Moore traverses the world in pursuit of winners Moore traverses the world in pursuit of winners

Jockey Ryan Moore celebrates with the trophy after winning the Dubai Duty Free Irish Derby on Auguste Rodin during the Dubai Duty Free Irish Derby Festival at Curragh Racecourse PIC: Sportsfile

Italy is the furthest I’ve ever been on a plane. The trip came the day after I’d signed the contract back in the late 1960s.

It was my first time ever to take to the air, and it wasn’t pleasant. Petrified, I was, from the minute we took off from Dublin until landing at Paris Orly for a re-fuel or something. (That’s a claim I can make: I was in France.) It was the same from there on to Rimini.

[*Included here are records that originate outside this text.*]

1L ZrS₂ on a ZrTe₂ electrode was studied in ML-r2SCAN+rVV10, where its unrelaxed work of separation equals 0.24 J/m².
1L PtSe₂ on an Au(111) electrode was studied in ML-r2SCAN+rVV10, where its unrelaxed work of separation equals 0.80 J/m².
monolayer PtTe2 on W(110) was studied in ML-r2SCAN+rVV10, where its unrelaxed work of separation equals 1.98 J/m².
Within ML-r2SCAN+rVV10, 1L α-In₂Se₃ (tetrahedral In down) on a NiSi₂(110) electrode is found to have a unrelaxed work of separation of 0.33 J/m².
Within ML-r2SCAN+rVV10, 1L antimonene on an AuAl₂(111) electrode is found to have a unrelaxed work of separation of 0.87 J/m².
monolayer PbI2 on TiS2 was studied in ML-r2SCAN+rVV10, where its unrelaxed work of separation equals 0.20 J/m².
Within ML-r2SCAN+rVV10, 1L MoSSe (Se side down) on a Td-WTe₂ electrode is found to have a unrelaxed work of separation of 0.26 J/m².
1L Bi₂Te₃ on a TiS₂ electrode was studied in ML-r2SCAN+rVV10, where its unrelaxed work of separation equals 0.26 J/m².
1L PbI₂ on a Pb(110) electrode was studied in ML-r2SCAN+rVV10, where its unrelaxed work of separation equals 0.24 J/m².
Within ML-r2SCAN+rVV10, 1L MoSe₂ on an IrO₂(110) electrode is found to have a unrelaxed work of separation of 0.51 J/m².
Within ML-r2SCAN+rVV10, 1L ZrNCl on a Zn(101̄0) electrode is found to have a unrelaxed work of separation of 0.29 J/m².
1L Bi₂Te₃ on a CuZn(110) electrode was studied in ML-r2SCAN+rVV10, where its unrelaxed work of separation equals 0.79 J/m².
1L TiS₃ on a TaC(100) electrode was studied in ML-r2SCAN+rVV10, where its unrelaxed work of separation equals 0.99 J/m².
1L MoS₂ on an In(001) electrode was studied in ML-r2SCAN+rVV10, where its unrelaxed work of separation equals 0.43 J/m².
1L InSe on a Sb(0001) electrode was studied in ML-r2SCAN+rVV10, where its unrelaxed work of separation equals 0.23 J/m².
monolayer GaSe on ZrSiSe was studied in ML-r2SCAN+rVV10, where its unrelaxed work of separation equals 0.26 J/m².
Surrogate-model predictions for real and hypothetical materials (not first-principles results).

Formula; Symmetry; Case; Functional; Result
Hf2Ge2Sn; P42/mnm; (101) surface; ML-RPBE; RPBE ΔE_ads(*H) -0.31 eV
(0 1 0)-oriented MoW₂N₅ surface; No. 7; -; an ML model of the study of adsorption in HSE06 (starting from r2SCAN's structures); E_ads of CO (HSE06) -1.85 eV
(1 1 0)-oriented PtTcTi₂ surface; No. 225; -; ML-r2SCAN meta-GGA; adsorption energy E_ads of O at the r2SCAN level -2.58 eV
(1 1 0)-oriented AuMoCr surface; No. 5; -; ML-RPBE; OH adsorption energy (RPBE) -0.66 eV
(0 0 1)-oriented W₂Pd₂V₂Ti₄Ra₃ surface; No. 123; -; an ML model of the study of adsorption in HSE06+D4 (starting from r2SCAN's structures); HSE06+D4 adsorption energy of oxygen -1.35 eV
(1 0 0)-oriented Pd₁₃Ir₃Sb₁₆ surface; No. 10; -; an ML model of the study of adsorption in HSE06 (starting from r2SCAN+rVV10's structures); oxygen adsorption energy calculated with the HSE06 hybrid functional 1.59 eV
(202̄1)-oriented ZrC surface; No. 187; -; an ML model of the study of adsorption in HSE06+D4 (starting from r2SCAN's structures); HSE06+D4 adsorption energy of hydrogen -1.35 eV
Na7CaBi; P3m1; (0001) surface; ML-RPBE; RPBE ΔE_ads(*N) 0.29 eV
Sr2Zn6Ge3; P-62m; (41-50) surface; ML-BEEF-vdW, on RPBE's structures; BEEF-vdW oxygen adsorption energy E_ads -1.13 eV
(0001)-oriented ZrScC surface; No. 194; -; an ML model of the study of adsorption in HSE06+D4 (starting from r2SCAN+rVV10's structures); HSE06+D4 adsorption energy of hydrogen -1.47 eV
Dy2TeS2; Immm; (100) surface; an ML model of the study of adsorption in HSE06 (starting from r2SCAN's structures); E_ads of H₂O (HSE06) -0.84 eV
(1 0 0)-oriented Zn₃Cu₂Nb surface; No. 123; -; an ML model of the study of adsorption in HSE06+D4 (starting from r2SCAN's structures); adsorption energy E_ads of OH calculated using HSE06 with the D4 dispersion correction -1.45 eV
(202̄3)-oriented Be₃Ta₂Ge surface; No. 194; -; ML-RPBE; RPBE ΔE_ads(*H) -0.87 eV
(0 1 1̄)-oriented In₅Ga₆Si₃SnSb₃Te₄ surface; No. 2; -; ML-r2SCAN meta-GGA; adsorption energy E_ads of H at the r2SCAN level -0.17 eV
(1 0 0)-oriented InTh₃SrN₃ surface; No. 221; -; ML-RPBE; OH adsorption energy (RPBE) -1.76 eV
Pd6Ga; R-3m; (01-12) surface; ML-RPBE; RPBE ΔE_ads(*C) 2.15 eV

Meals were available, of course, but all I tucked into for the near five-hour journey was an After Eight mint. It wasn’t a good experience for me, and I’m sure it was the same for my travelling companion, The Chancellor, she having to look at me staring ahead and holding the arm rests in the way that I did when I went up to the top tier of the newly-constructed Cusack Stand.

I’m sure readers will be delighted to hear that I’ve since worked up the courage to make a few trips by air, mostly for race meetings in England.

And as I take my place in the hack-reserved crow’s nest in Croker, I look across to where I spent my day of terror over 20 years ago, not enjoying the game, peering down at it being played on a field that looked the size of a snooker table.

So, how would I do if I’d been faced with the schedule Ryan Moore had at the weekend, taking an air trip that could be measured in days, not hours?

Simple, I wouldn’t, or closer to it, couldn’t.

Top jockey at Aidan O’Brien’s stable, Moore flew out to Australia last week to ride a fancied one for a local stable in a valuable contest.

The race went ahead on Saturday morning, our time, and didn’t result in a win for Moore.

It could only have been a matter of minutes after he’d dismounted that Moore was back on a plane, scheduled for Dublin.

He needed to, because he was due to get legged up on a few O’Brien runners at The Curragh on Sunday afternoon. He made it, riding a winner.

They say this trip can take around 24 hours, and, also, that at the end of it there can be serious disorientation, not to mention jet-lag. But not for Moore.

Being a jockey weighing around nine stone, he probably didn’t go beyond a few After Eights for sustenance, choosing sleeps over eats.

Moore’s been to Dundalk Stadium a number of occasions and has ridden plenty of winners there.

In his absence from the first of the winner season meetings last Friday night, the mount on O’Brien’s only runner was taken by another top jockey, Colin Keane. Alabama, touted as a star for the future but so far failing to fulfil expectations, at last opened his account at odds-on.

Winner of the closing race was Dark Street, owned and trained by Luke Comer, whose swingeing ban for doping was mentioned on these pages last week.

The five-year-old got up in a blanket finish at odds of 7/1.

Comer, who is appealing the Horseracing Regularity Board’s findings, can continue to send out runners until January 1st.

Something else from Friday’s card: The late Queen Elizabeth was down as breeder of a runner in the 5th race. General Idea, trained in Co Meath by Ian Patrick Donaghue, could get no closer than 7th.

Racing continues at the track each Friday night until just before Christmas, when there’ll be a three-week break. And there’ll also be meetings each Wednesday afternoon in November.

TG4, who gave last week’s Listowel Festival blanket coverage, will be at Dowdallshill for one of those November meetings.